By Susan Sommer
This spring, my parents, Red and Bunny Beeman, celebrate their 60th wedding anniversary. They each landed in Alaska on their own trajectories before statehood, met through Mom’s cousin (who knew Dad from the trapline), and married in 1959, the same year Alaska joined the nation. My brother and I came along soon after, and together we’ve all made a memorable life in the Last Frontier.
After a long, snowy winter, we needed a road trip, so the folks and I met my brother and his wife in Seward. These days, my octogenarian parents don’t bounce from bed in the morning the way they used to, but neither are they fuddy duddies. Our first order of business, before even arriving in Seward, was for the five of us to meet at Tern Lake, the junction of the Seward and Sterling Highways, for a picnic lunch and bird watching. Tiny birch leaves were just starting to unfurl around us on a lookout we’ve visited for decades. Some kind of hawk swooped through the spruce trees, chasing a noisy yellowlegs. We sat on the bench and soaked up the sun.
Once in Seward, we strolled, napped, and ate.
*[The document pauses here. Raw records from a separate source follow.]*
Relaxed structures: Zr5Te6

In Zr5Te6, one Zr atom in 15 (site 4 of 4) was replaced by Sc, Sn or Pb. All runs used one cell of 33 atoms, in which the atoms and the lattice relaxed.

Zr5Te6 (P-3m1), relaxed in HSE12:
{"group": "P-3m1", "cell": {"a": 11.706, "c": 7.101}, "sites": [["Te", "6i", 0.1067, 0.2135, 0.2903], ["Te", "6i", 0.1174, 0.5587, 0.2082], ["Te", "6i", 0.2242, 0.4484, 0.7547], ["Zr", "1a", 0, 0, 0], ["Zr", "2d", "1/3", "2/3", 0.4903], ["Zr", "6g", 0, 0.2962, 0], ["Zr", "6h", 0, 0.364, 0.5]]}

Sc substituting for Zr (site 4 of 4) in Zr5Te6 (P-3m1), 1 in 15, relaxed in r2SCAN:
33
Lattice="0 0.0036 7.1183 11.8477 0 0 5.9238 10.28 0.0051" pbc="T T T"
Zr 0.015 0 0
Zr 3.544 0 0
Zr 8.296 0 0
Zr 10.073 3.055 0.009
Zr 7.701 7.221 0.005
Te 9.933 5.731 1.505
Te 13.766 5.744 1.468
Te 11.844 9.094 1.584
Te 7.849 2.305 1.749
Te 5.913 5.696 1.739
Te 3.984 2.31 1.781
Te 7.82 9.171 2.049
Te 15.892 9.185 2.041
Te 11.849 2.201 2.054
Zr 11.899 6.753 3.49
Sc 4.173 0.002 3.559
Zr 7.675 0.002 3.559
Zr 5.975 3.53 3.633
Zr 9.662 3.72 3.566
Zr 13.982 3.767 3.564
Zr 8.058 6.517 3.56
Zr 15.586 6.564 3.557
Te 1.896 1.112 5.075
Te 9.968 1.099 5.083
Te 5.925 8.083 5.07
Te 9.908 7.974 5.343
Te 11.836 4.587 5.385
Te 13.773 7.978 5.374
Te 5.921 1.189 5.539
Te 4.009 4.553 5.619
Te 7.842 4.539 5.655
Zr 1.777 3.062 7.118
Zr 15.997 7.228 7.115

Sc substituting for Zr (site 4 of 4) in Zr5Te6 (P-3m1), 1 in 15, relaxed in PBEsol:
33
Lattice="0 0.0036 7.0278 11.6433 0 0 5.8217 10.0927 0.005" pbc="T T T"
Zr 0.008 0 0
Zr 3.48 0 0
Zr 8.157 0 0
Zr 1.743 3 0.002
Zr 9.904 3 0.008
Zr 7.565 7.093 0.003
Te 13.525 5.64 1.438
Te 9.766 5.632 1.456
Te 11.638 8.915 1.504
Te 3.935 2.273 1.73
Te 7.699 2.274 1.709
Te 5.816 5.568 1.706
Te 7.671 9.019 2.05
Te 15.625 9.027 2.043
Te 11.644 2.141 2.054
Zr 11.67 6.672 3.431
Sc 4.142 0.002 3.514
Zr 7.5 0.002 3.514
Zr 9.513 3.643 3.518
Zr 13.749 3.669 3.518
Zr 7.928 6.427 3.515
Zr 15.335 6.453 3.515
Zr 5.848 3.424 3.601
Te 1.85 1.077 4.983
Te 9.803 1.07 4.99
Te 5.822 7.955 4.978
Te 11.638 4.529 5.327
Te 9.756 7.824 5.303
Te 13.521 7.822 5.324
Te 5.816 1.181 5.529
Te 3.945 4.465 5.576
Te 7.704 4.456 5.595
Zr 15.725 7.096 7.025

Sn substituting for Zr (site 4 of 4) in Zr5Te6 (P-3m1), 1 in 15, relaxed in r2SCAN:
33
Lattice="0 -0.0009 7.1557 11.863 0 0 5.9315 10.3282 -0.0011" pbc="T T T"
Zr 3.578 0 0
Zr 8.329 0 0
Zr 11.809 0 0
Zr 1.777 3.086 0.018
Zr 10.038 3.059 0.015
Te 11.967 9.002 1.371
Te 9.91 5.756 1.524
Te 13.799 5.771 1.492
Te 5.914 5.702 1.673
Te 7.886 2.316 1.837
Te 3.96 2.399 1.77
Te 7.802 9.192 2
Te 11.842 2.201 2.052
Te 15.885 9.212 2.068
Zr 3.821 6.558 3.548
Zr 11.896 6.714 3.505
Sn 4.446 0 3.578
Zr 7.581 0 3.578
Zr 5.965 3.613 3.65
Zr 9.753 3.769 3.607
Zr 13.918 3.794 3.587
Zr 7.986 6.534 3.568
Te 9.953 1.115 5.086
Te 5.911 8.126 5.103
Te 1.87 1.136 5.154
Te 13.817 8.011 5.317
Te 9.892 7.929 5.384
Te 11.846 4.626 5.482
Te 3.978 4.571 5.631
Te 7.868 4.557 5.663
Te 6.036 1.326 5.784
Zr 7.708 7.241 7.137
Zr 15.97 7.268 7.14

Sn substituting for Zr (site 4 of 4) in Zr5Te6 (P-3m1), 1 in 15, relaxed in PBEsol:
33
Lattice="0 -0.0029 7.056 11.6639 0 0 5.832 10.1422 -0.004" pbc="T T T"
Zr 3.505 0 0
Zr 8.197 0 0
Zr 11.639 0 0
Zr 1.736 3.016 0.006
Zr 9.881 3.013 0.014
Te 11.761 8.823 1.306
Te 13.557 5.664 1.443
Te 9.747 5.656 1.478
Te 5.811 5.566 1.647
Te 3.907 2.362 1.718
Te 7.738 2.279 1.777
Te 11.639 2.142 2.049
Te 7.663 9.039 2.026
Te 15.637 9.054 2.057
Zr 11.692 6.647 3.438
Sn 4.396 -0.001 3.528
Zr 7.459 -0.001 3.528
Zr 13.685 3.709 3.534
Zr 7.853 6.431 3.518
Zr 3.746 6.455 3.499
Zr 5.86 3.492 3.614
Zr 9.578 3.684 3.553
Te 1.831 1.1 5.026
Te 9.806 1.085 4.995
Te 5.807 7.998 5.003
Te 9.739 7.777 5.334
Te 13.57 7.86 5.275
Te 11.643 4.573 5.405
Te 3.915 4.483 5.574
Te 7.725 4.476 5.609
Te 5.93 1.317 5.746
Zr 7.568 7.123 7.046
Zr 15.713 7.126 7.038

Pb substituting for Zr (site 4 of 4) in Zr5Te6 (P-3m1), 1 in 15, relaxed in r2SCAN:
33
Lattice="0 -0.0073 7.1768 11.9079 0 0 5.9539 10.3309 -0.0102" pbc="T T T"
Zr 3.589 0 0
Zr 8.384 0 0
Zr 11.833 0 0
Zr 10.083 3.063 0.015
Zr 13.675 3.117 0.016
Te 12.041 9.026 1.4
Te 13.847 5.78 1.483
Te 9.952 5.747 1.552
Te 3.981 2.437 1.718
Te 5.922 5.713 1.701
Te 7.904 2.312 1.816
Te 7.81 9.185 1.964
Te 11.89 2.21 2.051
Te 15.967 9.214 2.062
Zr 11.978 6.725 3.51
Pb 4.379 -0.004 3.588
Zr 7.71 -0.004 3.588
Zr 9.741 3.734 3.611
Zr 13.971 3.806 3.582
Zr 8.017 6.518 3.584
Zr 15.695 6.59 3.555
Zr 6.024 3.599 3.657
Te 10.014 1.109 5.105
Te 5.936 8.114 5.115
Te 1.856 1.138 5.202
Te 9.935 7.886 5.448
Te 13.858 8.011 5.351
Te 11.876 4.61 5.466
Te 3.998 4.577 5.615
Te 7.893 4.543 5.684
Te 6.087 1.297 5.767
Zr 7.721 7.206 7.151
Zr 16.037 7.26 7.151

Pb substituting for Zr (site 4 of 4) in Zr5Te6 (P-3m1), 1 in 15, relaxed in PBEsol:
33
Lattice="0 -0.007 7.0749 11.7012 0 0 5.8506 10.1437 -0.0097" pbc="T T T"
Zr 3.515 0 0
Zr 8.238 0 0
Zr 11.659 0 0
Zr 9.913 3.021 0.014
Zr 13.433 3.038 0.007
Te 11.824 8.831 1.31
Te 13.598 5.669 1.45
Te 9.779 5.652 1.495
Te 3.926 2.4 1.676
Te 5.824 5.577 1.666
Te 7.758 2.28 1.771
Te 11.677 2.148 2.048
Te 7.663 9.035 1.996
Te 15.7 9.052 2.052
Zr 11.737 6.653 3.447
Pb 4.366 -0.003 3.537
Zr 7.546 -0.003 3.537
Zr 13.735 3.706 3.535
Zr 7.884 6.43 3.53
Zr 3.738 6.471 3.507
Zr 5.886 3.483 3.618
Zr 9.589 3.665 3.558
Te 9.849 1.085 5.013
Te 5.826 7.988 5.018
Te 1.813 1.102 5.069
Te 13.609 7.857 5.294
Te 11.674 4.56 5.399
Te 9.776 7.737 5.389
Te 3.929 4.485 5.57
Te 7.747 4.467 5.616
Te 5.973 1.306 5.755
Zr 7.582 7.098 7.058
Zr 15.764 7.116 7.051

Pb substituting for Zr (site 4 of 4) in Zr5Te6 (P-3m1), 1 in 15, relaxed in HSE12:
33
Lattice="0 -0.0085 7.14 11.791 0 0 5.8955 10.2298 -0.012" pbc="T T T"
Zr 3.53 0 0
Zr 8.328 0 0
Zr 11.719 0 0
Zr 9.988 3.017 0.012
Zr 13.531 3.07 0.014
Te 11.926 8.94 1.378
Te 9.854 5.69 1.528
Te 13.711 5.726 1.461
Te 3.945 2.416 1.704
Te 5.863 5.654 1.677
Te 7.823 2.291 1.804
Te 7.727 9.095 1.974
Te 11.773 2.182 2.054
Te 15.825 9.128 2.066
Zr 15.54 6.518 3.536
Zr 11.863 6.642 3.493
Pb 4.333 -0.004 3.57
Zr 7.637 -0.004 3.57
Zr 5.968 3.579 3.635
Zr 9.644 3.703 3.592
Zr 13.828 3.777 3.563
Zr 7.932 6.444 3.565
Te 9.93 1.093 5.062
Te 5.878 8.039 5.074
Te 1.831 1.126 5.154
Te 13.719 7.93 5.324
Te 9.84 7.805 5.424
Te 11.759 4.568 5.451
Te 3.958 4.531 5.6
Te 6.031 1.281 5.75
Te 7.815 4.495 5.667
Zr 7.635 7.152 7.114
Zr 15.884 7.204 7.116
Relaxed structures: TiMo2S4

Films of TiMo2S4 with (010) faces were cut to different thicknesses. Each has the bulk's composition, and bare surfaces. Indices refer to the conventional cell of the ordered crystal (C2/m). The in-plane lattice was held at the bulk's, and all atoms relaxed.

TiMo2S4 (C2/m), relaxed in r2SCAN (VASP):
{"group": "C2/m", "cell": {"a": 13.118, "b": 3.203, "c": 6.0, "beta": 113.38}, "sites": [["Mo", "4i", 0.2412, 0.5, 0.6848], ["S", "4i", 0.1103, 0, 0.4443], ["S", "4i", 0.1368, 0.5, 0.9716], ["Ti", "2a", 0, 0, 0]]}

TiMo2S4 (C2/m), relaxed in PBEsol (GPAW):
{"group": "C2/m", "cell": {"a": 12.95, "b": 3.146, "c": 5.948, "beta": 113.4}, "sites": [["Mo", "4i", 0.2418, 0.5, 0.6872], ["S", "4i", 0.1081, 0, 0.4435], ["S", "4i", 0.1381, 0.5, 0.9704], ["Ti", "2a", 0, 0, 0]]}

TiMo2S4 (C2/m), relaxed in LDA (CP2K):
{"group": "C2/m", "cell": {"a": 12.809, "b": 3.133, "c": 5.908, "beta": 113.42}, "sites": [["Mo", "4i", 0.2412, 0.5, 0.6868], ["S", "4i", 0.1064, 0, 0.442], ["S", "4i", 0.1373, 0.5, 0.9697], ["Ti", "2a", 0, 0, 0]]}

The (010) surface of TiMo2S4 (C2/m), 4.7 Å film, relaxed in r2SCAN (VASP):
21
Lattice="12.0672 0.0138 0 -0.4013 5.9864 0 0 0 16.1464" pbc="T T F"
S 7.658 1.635 6.086
S 4.008 4.365 6.086
S 1.574 0.595 6.301
S 10.092 5.406 6.301
Ti 5.833 3 6.738
Mo 2.791 2.509 6.976
Mo 8.875 3.491 6.976
Ti 0 0 8.073
Mo 9.184 0.345 8.073
S 4.769 1.35 8.073
S 10.702 2.161 8.073
S 0.963 3.839 8.073
S 6.896 4.65 8.073
Mo 2.482 5.655 8.073
Mo 2.791 2.509 9.17
Mo 8.875 3.491 9.17
Ti 5.833 3 9.409
S 1.574 0.595 9.845
S 10.092 5.406 9.845
S 7.658 1.635 10.061
S 4.008 4.365 10.061

The (010) surface of TiMo2S4 (C2/m), 4.7 Å film, relaxed in PBEsol (GPAW):
21
Lattice="11.9114 0.0007 0 -0.4026 5.9349 0 0 0 16.1464" pbc="T T F"
S 7.565 1.558 6.153
S 3.944 4.378 6.153
S 1.568 0.57 6.304
S 9.941 5.366 6.304
Ti 5.754 2.968 6.747
Mo 2.753 2.499 6.976
Mo 8.756 3.437 6.976
Ti 0 0 8.073
Mo 9.042 0.403 8.073
S 4.719 1.328 8.073
S 10.596 2.171 8.073
S 0.913 3.765 8.073
S 6.789 4.607 8.073
Mo 2.467 5.533 8.073
Mo 2.753 2.499 9.17
Mo 8.756 3.437 9.17
Ti 5.754 2.968 9.4
S 1.568 0.57 9.842
S 9.941 5.366 9.842
S 7.565 1.558 9.993
S 3.944 4.378 9.993

The (010) surface of TiMo2S4 (C2/m), 4.7 Å film, relaxed in LDA (CP2K):
21
Lattice="11.7797 -0.01 0 -0.4034 5.8945 0 0 0 16.1464" pbc="T T F"
S 7.456 1.499 6.189
S 3.92 4.385 6.189
S 1.549 0.579 6.315
S 9.827 5.306 6.315
Ti 5.688 2.942 6.752
Mo 2.709 2.522 6.981
Mo 8.667 3.363 6.981
Ti 0 0 8.073
Mo 8.936 0.414 8.073
S 4.672 1.329 8.073
S 10.512 2.143 8.073
S 0.864 3.742 8.073
S 6.704 4.555 8.073
Mo 2.441 5.47 8.073
Mo 2.709 2.522 9.166
Mo 8.667 3.363 9.166
Ti 5.688 2.942 9.394
S 1.549 0.579 9.831
S 9.827 5.306 9.831
S 7.456 1.499 9.958
S 3.92 4.385 9.958

The (010) surface of TiMo2S4 (C2/m), 6.3 Å film, relaxed in r2SCAN (VASP):
28
Lattice="12.0672 0.0138 0 -0.4013 5.9864 0 0 0 17.7197" pbc="T T F"
S 1.763 0.794 6.114
S 7.608 1.57 6.12
S 4.058 4.43 6.12
S 9.903 5.206 6.114
Ti 5.833 3 6.873
Mo 2.712 2.76 7.081
Mo 8.954 3.241 7.081
Ti 0 0 7.712
Mo 8.913 0.369 7.91
Mo 2.753 5.631 7.91
S 10.618 1.981 8.129
S 1.048 4.019 8.129
S 4.42 1.863 8.302
S 7.246 4.137 8.302
S 1.413 1.137 9.418
S 10.253 4.863 9.418
S 7.283 1.033 9.591
S 4.383 4.967 9.591
Mo 8.987 2.645 9.81
Mo 2.679 3.355 9.81
Ti 5.833 3 10.007
Mo 3.121 0.24 10.639
Mo 8.545 5.76 10.639
Ti 0 0 10.847
S 10.292 1.444 11.599
S 4.07 2.206 11.606
S 7.596 3.794 11.606
S 1.373 4.556 11.599

The (010) surface of TiMo2S4 (C2/m), 6.3 Å film, relaxed in PBEsol (GPAW):
28
Lattice="11.9114 0.0007 0 -0.4026 5.9349 0 0 0 17.7197" pbc="T T F"
S 1.764 0.698 6.066
S 9.745 5.237 6.066
S 7.544 1.638 6.151
S 3.965 4.298 6.151
Ti 5.754 2.968 6.999
Mo 2.623 2.644 7.134
Mo 8.886 3.292 7.134
Ti 0 0 7.664
Mo 8.786 0.351 7.871
Mo 2.723 5.585 7.871
S 10.492 1.95 8.163
S 1.017 3.986 8.163
S 4.323 1.814 8.399
S 7.186 4.121 8.399
S 1.432 1.153 9.32
S 10.077 4.782 9.32
S 7.174 1.019 9.557
S 4.335 4.917 9.557
Mo 8.88 2.618 9.849
Mo 2.629 3.318 9.849
Ti 5.754 2.968 10.056
Mo 3.131 0.324 10.586
Mo 8.378 5.612 10.586
Ti 0 0 10.721
S 10.122 1.331 11.568
S 1.387 4.605 11.568
S 3.991 2.27 11.654
S 7.518 3.666 11.654

The (010) surface of TiMo2S4 (C2/m), 6.3 Å film, relaxed in LDA (CP2K):
28
Lattice="11.7797 -0.01 0 -0.4034 5.8945 0 0 0 17.7197" pbc="T T F"
S 1.716 0.699 6.094
S 9.661 5.185 6.094
S 7.449 1.582 6.163
S 3.927 4.303 6.163
Ti 5.688 2.942 6.951
Mo 2.598 2.636 7.123
Mo 8.778 3.248 7.123
Ti 0 0 7.712
Mo 8.683 0.325 7.887
Mo 2.693 5.559 7.887
S 10.386 1.928 8.159
S 0.99 3.956 8.159
S 4.299 1.804 8.365
S 7.077 4.08 8.365
S 1.389 1.138 9.355
S 9.987 4.747 9.355
S 7.082 1.004 9.561
S 4.295 4.88 9.561
Mo 8.784 2.607 9.832
Mo 2.592 3.277 9.832
Ti 5.688 2.942 10.007
Mo 3.09 0.306 10.597
Mo 8.286 5.578 10.597
Ti 0 0 10.768
S 10.019 1.35 11.556
S 3.972 2.243 11.626
S 7.404 3.642 11.626
S 1.357 4.534 11.556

One morning, Mom and Dad lounged in our room at the historical Hotel Seward in the lush bathrobes the establishment provides. I took them to Resurrect Art Coffee House for lattes and to see all the colorful creations on display inside the converted church. We discovered a short path—Two Lakes Trail—at the base of Mt. Marathon (of the infamous annual Independence Day race) and started our walk just behind the Alaska Vocational Technical Center (AVTEC) building off of Second Ave. Although graveled and crisscrossed with roots, the trail did not intimidate my determined mother, who walks slowly with a cane on level ground. We simply reclaimed a straight-enough stick from the ground as another “hiking pole” for her and traipsed along through the forest. I normally hike with fit outdoorspeople, but I enjoyed slowing down and peering closely at the green mosses, tiny fungi, and emerging leaves.
During their 60 years together, my parents have seen Alaska change in many ways, from the devastating 9.2 Good Friday earthquake in 1964 (Seward suffered heavy damage from the shaker and ensuing tsunami), through the pipeline boom of the 1970s, to today’s epic political battles. They have slowed with age, certainly, but they have never given up—on each other, on Alaska, on life. Today, in fact, on a sunny May morning, Dad is buzzing his skill saw through sturdy lumber for a new vegetable planter box while Mom places more seeds into her already thriving gardens.
I wonder what the next decade holds for our family? And I wonder, too, how will the next 60 years play out for our state? It’s anyone’s guess, but I hope when I’m old I can still sit on that scenic knoll overlooking Tern Lake, and still hobble down a wooded trail, and enthusiastically say “Yes!” to another road trip.